What does this have to do with Mickey Mouse?

Walt Disney, a brilliant cartoonist and a visionary, altered much of pop culture, everyday life, design, animation, and truly had a lasting impact on the country and the world. Walt Disney is part of our history. Walt Disney is “fun” history. Disneyland and Walt Disney World are standing testaments, albeit perhaps not exactly what Disney envisioned all along. Still, Disney World and Disneyland mean something to everyone. Cartoons, movies, family vacations, the ideal place to be, the happiest place on earth, romanticized nostalgia, everyone feels differently. Now, when discussing design and districts we sometimes compare a place to Disney World, however this often means it’s too neat and tidy and romanticized, not real.

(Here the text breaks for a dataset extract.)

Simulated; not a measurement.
{"material": "amorphous SiO₂/largely crystalline HfO₂ with an oxide layer of 75% Sm and 25% Ti", "family": "dipole layers between amorphous silica and largely crystalline hafnia", "design": {"dopant": "Ti", "codopant": "Sm", "share": 75}, "added_cations_1e14_per_cm2": {"Sm": 5.44, "Ti": 1.81}, "method": "Learned potentials made this structure. NEP89 quenched the two films, and PET-MAD relaxed them, and then, with every mass set to 25 u, melted the middle of the stack at 5000 K, held it at 3200 K for 4.5 ps, cooled it to 1400 K in 9 ps and then to 100 K, and relaxed it. r²SCAN in our DFT code at 500 eV (PAW, Γ point, dipole correction) then relaxed it for up to 12 steps, towards 0.12 eV/Å. Atoms tagged 0 stayed where the potentials put them, and those tagged 2 moved as one body. The undoped stacks' and crystalline oxides' values were calculated beforehand in our DFT code, with the same PAW files. A threshold shift is the vacuum step of a blank, which is the same stack with a layer of HfO₂, less this stack's. The learned potential is poor for open 4f shells, so it melted Y in place of Sm, and only the DFT relaxation tells the two apart. There Sm is trivalent, with its 4f electrons held in the core, so their levels are left out of the gap.", "check_against_measurements": "This method missed its check: for six elements, differences between mean shifts were 0.32 V off, where 0.25 was allowed and predicting no change gives 0.44. That supports a large change's direction, and not its size. The other quantities are unchecked. No measured shift was compared for Sm. Measured with Ti alone, in other stacks: about +0.25 V for 1 nm of its oxide (Maeng et al., Applied Physics Letters 96, 082905, 2010).", "limits": "There is no silicon channel, gate metal or fixed charge, and the layer was put at the interface by hand. The potentials have no explicit long-range electrostatics. PET-MAD's energies favour large dipoles more than r²SCAN's do, so it probably exaggerates differences between layers. The slab's free faces can set its gap. The melt's height is fixed by an assumed volume for each oxide, which the added thickness mostly repeats.", "note": "This is one small glass. Its step scatters from glass to glass by 0.6 to 1.2 V, depending on the layer, so only the mean of many is a prediction. A state's shares are as our DFT code divides it among the atoms, and another division would give other shares.", "caution": "Some of these results are doubtful; see the notes after them.", "zero_of_the_shifts": "The blank only adds HfO₂ to HfO₂, which should shift nothing, yet its vacuum step lies 0.26 ± 0.05 V from that of the stack with no layer, for an unknown cause. So the zero of these shifts is unsure by about that much, and those from the blank were mostly more negative than the measured ones.", "threshold_shift_of_all_cells_V": {"mean": -0.375, "standard_error": 0.073, "cells": 128, "mean_from_the_stack_with_no_layer": -0.11}, "r2SCAN": {"vacuum_step_hafnia_less_silica_eV": -0.391, "slab_gap_eV": 3.351, "highest_filled_state_shares": {"O": 0.95, "Si": 0.0, "Hf": 0.03, "Sm": 0.01, "Ti": 0.0}, "lowest_empty_state_shares": {"O": 0.22, "Si": 0.02, "Hf": 0.0, "Sm": 0.02, "Ti": 0.75}, "threshold_shift_V": -0.376, "largest_force_left_eV_per_angstrom": 0.094, "dopants": {"Sm": {"effective_coordination_number": 4.28, "oxygen_bond_angstrom": 2.25, "share_of_its_oxygens_on_Si": 0.57, "share_of_its_oxygens_on_Hf": 0.29}, "Ti": {"effective_coordination_number": 4.28, "oxygen_bond_angstrom": 1.858, "share_of_its_oxygens_on_Si": 0.44, "share_of_its_oxygens_on_Hf": 0.44}}, "Si_O_Si_bridges": 42, "oxygens_on_one_Si": 12, "O_O_bonds": 0}, "structure_from_the_learned_potentials": {"cell_angstrom": [10.5, 10.5, 29.0], "elements": "O Si Si O O Si Si O O Si O O O O O O Si Si O O O O O Si O O O O O Si O O Si Si Si O O O O O Si O Si O O Si O Si O O O O O O Si Si Si O Si O Si O O O O O Si Si Si O O O O O Hf O O O O O Hf O Hf O Hf O O O O Hf O O O O O Hf O Hf Hf O Hf O O Hf Hf O O O O Hf O O Hf O O Hf Hf O Hf Hf O Hf Hf O O O Hf O O O O Hf O Hf O O Hf Hf O O O O O O O Sm Sm Sm O Sm O O O O Ti O O O Sm O Sm O Ti O O", "tags": "100010010110110111110011000011111010011100101100100110011100101100100111222212212121221211222221122221211212112212211212111111212112211222111111111111111111111111111", "positions_angstrom": [[1.135, 2.839, 10.725], [0.858, 0.258, 6.419], [0.683, 7.931, 6.071], [0.767, 7.976, 7.702], [7.413, 3.73, 13.23], [5.648, 7.048, 6.326], [1.409, 3.101, 6.484], [3.433, 5.964, 12.677], [6.904, 7.275, 5.274], [9.667, 1.072, 14.034], [0.953, 8.74, 12.049], [8.52, 2.298, 7.947], [10.165, 10.214, 14.687], [6.602, 9.325, 9.385], [2.857, 6.079, 7.791], [2.438, 0.398, 11.315], [2.864, 5.015, 13.871], [5.92, 0.116, 10.093], [10.283, 6.87, 10.54], [2.141, 8.783, 9.733], [10.346, 3.455, 6.226], [1.143, 9.414, 5.537], [0.368, 1.616, 13.004], [10.108, 8.38, 11.128], [4.306, 6.373, 5.67], [8.108, 4.556, 6.725], [7.948, 8.412, 7.358], [8.141, 2.042, 5.474], [8.755, 8.4, 11.982], [7.651, 2.604, 9.306], [9.998, 4.433, 9.339], [1.828, 5.185, 9.855], [4.279, 6.937, 11.699], [8.178, 8.204, 5.738], [6.847, 0.247, 13.115], [1.36, 10.481, 7.942], [1.685, 6.778, 5.543], [4.44, 0.21, 9.536], [6.724, 9.253, 13.86], [3.613, 8.429, 11.825], [8.206, 0.493, 6.027], [6.148, 6.028, 7.474], [8.349, 3.861, 11.957], [6.993, 0.261, 7.122], [4.032, 4.301, 14.685], [2.388, 9.32, 11.257], [1.627, 2.932, 8.071], [8.802, 3.104, 6.55], [10.132, 9.359, 9.803], [5.395, 8.51, 7.055], [6.852, 3.969, 8.976], [8.389, 2.766, 10.754], [4.175, 6.364, 10.17], [9.749, 0.4, 6.541], [2.838, 5.842, 6.197], [1.004, 3.887, 9.452], [9.26, 5.757, 10.021], [6.188, 10.498, 11.662], [6.639, 9.308, 7.791], [1.596, 1.596, 5.851], [0.762, 3.031, 12.384], [2.412, 4.269, 5.911], [5.826, 7.062, 12.191], [6.604, 1.46, 9.548], [9.667, 7.594, 5.548], [8.064, 9.692, 5.032], [3.342, 5.333, 9.224], [0.899, 9.18, 8.792], [7.376, 5.182, 8.042], [8.324, 6.23, 8.817], [9.911, 3.963, 12.566], [3.852, 3.802, 9.252], [4.615, 6.525, 22.156], [4.285, 8.275, 23.967], [3.137, 10.025, 23.541], [7.094, 4.775, 23.921], [0.715, 4.646, 20.267], [9.538, 8.278, 23.964], [7.137, 10.029, 21.961], [1.926, 3.862, 13.117], [0.473, 1.276, 22.435], [8.767, 10.063, 18.259], [5.73, 4.775, 22.442], [6.05, 10.125, 18.377], [3.14, 3.025, 23.539], [1.842, 4.781, 23.917], [0.651, 7.845, 16.499], [7.143, 6.519, 21.959], [4.928, 1.497, 16.469], [7.413, 10.056, 19.856], [4.613, 3.025, 22.148], [4.611, 10.028, 22.157], [9.864, 6.529, 22.151], [1.84, 1.276, 23.907], [9.537, 4.781, 23.968], [2.172, 9.971, 19.747], [3.242, 8.105, 19.726], [8.393, 6.526, 23.544], [5.728, 1.278, 22.446], [9.535, 1.271, 23.963], [8.391, 3.026, 23.549], [5.287, 8.231, 16.476], [1.887, 3.029, 21.955], [2.132, 2.949, 19.859], [4.602, 4.722, 18.756], [7.143, 3.026, 21.963], [6.004, 1.344, 20.257], [9.863, 3.03, 22.159], [0.751, 2.866, 18.361], [9.949, 1.219, 18.723], [9.857, 10.026, 22.146], [7.096, 8.275, 23.913], [10.018, 4.487, 18.531], [1.887, 10.023, 21.954], [1.892, 6.525, 21.954], [7.342, 3.043, 19.819], [7.324, 6.612, 19.784], [4.282, 1.28, 23.967], [4.837, 8.494, 18.438], [3.139, 6.524, 23.542], [3.253, 4.821, 20.208], [4.724, 1.364, 18.482], [2.004, 6.467, 19.834], [7.059, 4.589, 15.965], [3.47, 3.082, 18.317], [5.947, 3.174, 18.384], [0.478, 4.78, 22.44], [8.364, 0.766, 13.05], [1.844, 8.278, 23.911], [5.978, 4.804, 20.334], [0.75, 8.28, 20.248], [8.391, 10.025, 23.543], [7.094, 1.28, 23.922], [9.945, 8.36, 18.537], [5.998, 8.299, 20.225], [4.284, 4.771, 23.962], [0.477, 8.279, 22.436], [5.726, 8.277, 22.443], [8.562, 8.273, 20.097], [3.251, 1.216, 20.014], [5.741, 6.445, 18.346], [8.537, 1.279, 20.171], [3.552, 10.066, 18.12], [0.741, 10.06, 18.351], [0.425, 6.428, 18.534], [3.064, 1.716, 9.686], [5.712, 3.066, 15.096], [4.787, 10.106, 15.379], [9.276, 2.254, 15.057], [6.896, 6.728, 16.343], [2.932, 9.679, 14.652], [8.461, 4.896, 19.796], [10.42, 4.967, 16.535], [8.344, 7.04, 17.917], [7.347, 7.715, 12.985], [1.939, 6.006, 14.843], [8.739, 2.882, 18.252], [5.86, 1.147, 13.993], [8.923, 4.33, 14.915], [0.736, 1.244, 20.323], [1.161, 8.765, 14.497], [7.959, 6.718, 14.311], [1.352, 6.205, 16.657], [2.866, 5.989, 17.861], [8.268, 5.334, 11.238]]}, "structure_after_r2SCAN": {"cell_angstrom": [10.5, 10.5, 29.0], "elements": "O Si Si O O Si Si O O Si O O O O O O Si Si O O O O O Si O O O O O Si O O Si Si Si O O O O O Si O Si O O Si O Si O O O O O O Si Si Si O Si O Si O O O O O Si Si Si O O O O O Hf O O O O O Hf O Hf O Hf O O O O Hf O O O O O Hf O Hf Hf O Hf O O Hf Hf O O O O Hf O O Hf O O Hf Hf O Hf Hf O Hf Hf O O O Hf O O O O Hf O Hf O O Hf Hf O O O O O O O Sm Sm Sm O Sm O O O O Ti O O O Sm O Sm O Ti O O", "tags": "100010010110110111110011000011111010011100101100100110011100101100100111222212212121221211222221122221211212112212211212111111212112211222111111111111111111111111111", "positions_angstrom": [[1.166, 2.748, 10.695], [0.858, 0.258, 6.419], [0.683, 7.931, 6.071], [0.767, 7.976, 7.702], [7.462, 3.638, 13.156], [5.648, 7.048, 6.326], [1.409, 3.101, 6.484], [3.44, 5.842, 12.588], [6.904, 7.275, 5.274], [9.699, 0.912, 13.975], [0.976, 8.721, 11.967], [8.52, 2.298, 7.947], [10.126, 10.043, 14.653], [6.763, 9.311, 9.38], [2.857, 6.079, 7.791], [2.555, 0.352, 11.315], [2.909, 4.902, 13.806], [5.985, 0.032, 10.099], [10.352, 6.865, 10.452], [2.158, 8.792, 9.706], [10.346, 3.455, 6.226], [1.143, 9.414, 5.537], [0.42, 1.474, 12.97], [10.139, 8.362, 11.058], [4.306, 6.373, 5.67], [8.108, 4.556, 6.725], [7.948, 8.412, 7.358], [8.141, 2.042, 5.474], [8.786, 8.349, 11.893], [7.626, 2.584, 9.294], [10.064, 4.422, 9.306], [1.91, 5.103, 9.887], [4.302, 6.842, 11.655], [8.178, 8.204, 5.738], [6.932, 0.056, 13.098], [1.36, 10.481, 7.942], [1.685, 6.778, 5.543], [4.527, -0.011, 9.475], [6.843, 9.045, 13.815], [3.628, 8.325, 11.793], [8.206, 0.493, 6.027], [6.148, 6.028, 7.474], [8.417, 3.801, 11.913], [6.993, 0.261, 7.122], [4.096, 4.231, 14.62], [2.442, 9.276, 11.243], [1.627, 2.932, 8.071], [8.802, 3.104, 6.55], [10.127, 9.383, 9.772], [5.395, 8.51, 7.055], [6.852, 3.969, 8.976], [8.44, 2.734, 10.69], [4.234, 6.325, 10.111], [9.749, 0.4, 6.541], [2.838, 5.842, 6.197], [1.05, 3.836, 9.462], [9.322, 5.734, 9.983], [6.224, 10.362, 11.658], [6.639, 9.308, 7.791], [1.596, 1.596, 5.851], [0.82, 2.888, 12.352], [2.412, 4.269, 5.911], [5.847, 6.933, 12.149], [6.541, 1.47, 9.594], [9.667, 7.594, 5.548], [8.064, 9.692, 5.032], [3.387, 5.294, 9.186], [0.899, 9.18, 8.792], [7.376, 5.182, 8.042], [8.34, 6.21, 8.817], [9.984, 3.841, 12.509], [3.933, 3.784, 9.132], [4.762, 6.334, 22.08], [4.431, 8.084, 23.891], [3.283, 9.834, 23.465], [7.24, 4.584, 23.845], [0.868, 4.454, 20.205], [9.684, 8.087, 23.888], [7.283, 9.838, 21.886], [1.984, 3.714, 13.09], [0.619, 1.084, 22.359], [8.904, 9.867, 18.194], [5.876, 4.584, 22.367], [6.186, 9.918, 18.269], [3.286, 2.834, 23.463], [1.988, 4.59, 23.841], [0.729, 7.659, 16.512], [7.289, 6.328, 21.884], [4.958, 1.368, 16.443], [7.544, 9.866, 19.775], [4.759, 2.834, 22.072], [4.757, 9.837, 22.081], [10.01, 6.338, 22.076], [1.987, 1.084, 23.831], [9.684, 4.59, 23.892], [2.295, 9.8, 19.684], [3.369, 7.925, 19.663], [8.539, 6.335, 23.468], [5.874, 1.086, 22.37], [9.682, 1.08, 23.887], [8.537, 2.835, 23.474], [5.228, 8.005, 16.417], [2.034, 2.838, 21.879], [2.278, 2.772, 19.793], [4.77, 4.547, 18.692], [7.289, 2.835, 21.887], [6.15, 1.154, 20.167], [10.01, 2.838, 22.083], [0.9, 2.678, 18.3], [10.085, 1.032, 18.649], [10.003, 9.834, 22.07], [7.242, 8.084, 23.837], [10.169, 4.298, 18.503], [2.034, 9.832, 21.878], [2.038, 6.334, 21.879], [7.486, 2.858, 19.736], [7.474, 6.433, 19.717], [4.428, 1.089, 23.891], [4.945, 8.303, 18.396], [3.286, 6.333, 23.466], [3.409, 4.655, 20.136], [4.848, 1.181, 18.435], [2.158, 6.284, 19.788], [7.191, 4.532, 15.925], [3.622, 2.914, 18.279], [6.108, 2.994, 18.277], [0.624, 4.588, 22.364], [8.432, 0.606, 12.951], [1.99, 8.086, 23.836], [6.124, 4.601, 20.252], [0.894, 8.107, 20.181], [8.537, 9.834, 23.467], [7.24, 1.089, 23.846], [10.096, 8.179, 18.492], [6.138, 8.12, 20.155], [4.43, 4.58, 23.886], [0.623, 8.088, 22.36], [5.872, 8.086, 22.367], [8.7, 8.088, 20.043], [3.39, 1.033, 19.95], [5.887, 6.285, 18.288], [8.675, 1.089, 20.09], [3.676, 9.889, 18.049], [0.887, 9.88, 18.271], [0.576, 6.238, 18.503], [3.175, 1.62, 9.58], [5.822, 2.95, 15.077], [4.744, 9.946, 15.361], [9.292, 2.085, 14.99], [7.044, 6.709, 16.213], [2.881, 9.557, 14.482], [8.6, 4.715, 19.733], [10.616, 4.769, 16.525], [8.508, 6.866, 17.864], [7.43, 7.549, 12.863], [1.965, 5.875, 14.765], [8.887, 2.707, 18.186], [5.972, 0.955, 13.992], [9.099, 4.231, 14.88], [0.881, 1.047, 20.245], [1.128, 8.517, 14.413], [8.153, 6.56, 14.122], [1.489, 6.036, 16.648], [3.007, 5.819, 17.788], [8.38, 5.303, 11.237]]}, "notes_on_the_results": {"known_limit": "Where our DFT code holds a lanthanide's 4f shell in the core, it uses pslibrary's PAW files with an added f projector. That projector was set by agreement with VASP, so a repeat in VASP isn't wholly independent. "}, "run_times": ["melt and quench of 2 cells with the learned potential PET-MAD, 64 runs (165 atoms): 2,816 to 5,030 s each on 4 vCPUs (AMD EPYC, Intel Xeon).", "r²SCAN relaxation in our DFT code, 128 runs (165 atoms): 167 to 1,316 s each on 16 vCPUs (AMD EPYC, Intel Xeon).", "HSE06 single point in our DFT code, 4 runs (165 atoms): 504 to 948 s each on 16 vCPUs (AMD EPYC, Intel Xeon)."]}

Regardless of your feelings for Disneyland and World, it has captured the imaginations of many. Cartoons, live action movies, too, play a huge role in children’s games and adults’ memories. So, how about a Mickey Mouse museum? Where do all of those movie props, costumes, and other memorabilia go? Just as Disney has changed America, Disney has changed over time, even Mickey Mouse. An article in The New York Times, “Blowing the Pixie Dust off Disney’s Archives,” introduces readers to the Disney archives, where all of these magical elements of movies live, stored away carefully along with Walt Disney’s possessions and other things. For young and old alike, for all who love Disney, it would be quite the trip to see inside the archives.

Disney is hosting D23, an exposition featuring a fair portion of this memorabilia, however it is nothing permanent. Instead, Disney hopes to make it annual exposition, according to the New York Times. Disney lends objects to the Smithsonian and for research, but much remains unseen by the public. For some of these images, view the New York Times slideshow of Disney artifacts.

So, that’s not the museum. The museum is actually called the Walt Disney Family Museum. Located in San Fransisco, CA, it houses videos, sound, technology based exhibits, drawings of the first Mickey Mouse, and the history of the Disney Family. Visitors can attend lectures, participate in family programs, see many documentaries, and much more. See this New York Times slideshow for a sneak peek at the museum. After all, there is no reason why the study and viewing of Disney company memorabilia cannot offer incredibly insights to how America has changed since Walt Disney got his start in 1923. Attitudes about society, race, relations, entertainment, leisure, and the American family have all changed. Looking at Mickey Mouse can offer clues to our societal values. At the very least, the world is a much better place when people are continuously learning and opening their minds, deepening their knowledge, and making connections from one subject to another or from one person to another.

The museum opens October 1, 2009. Anyone going? Come back with a report!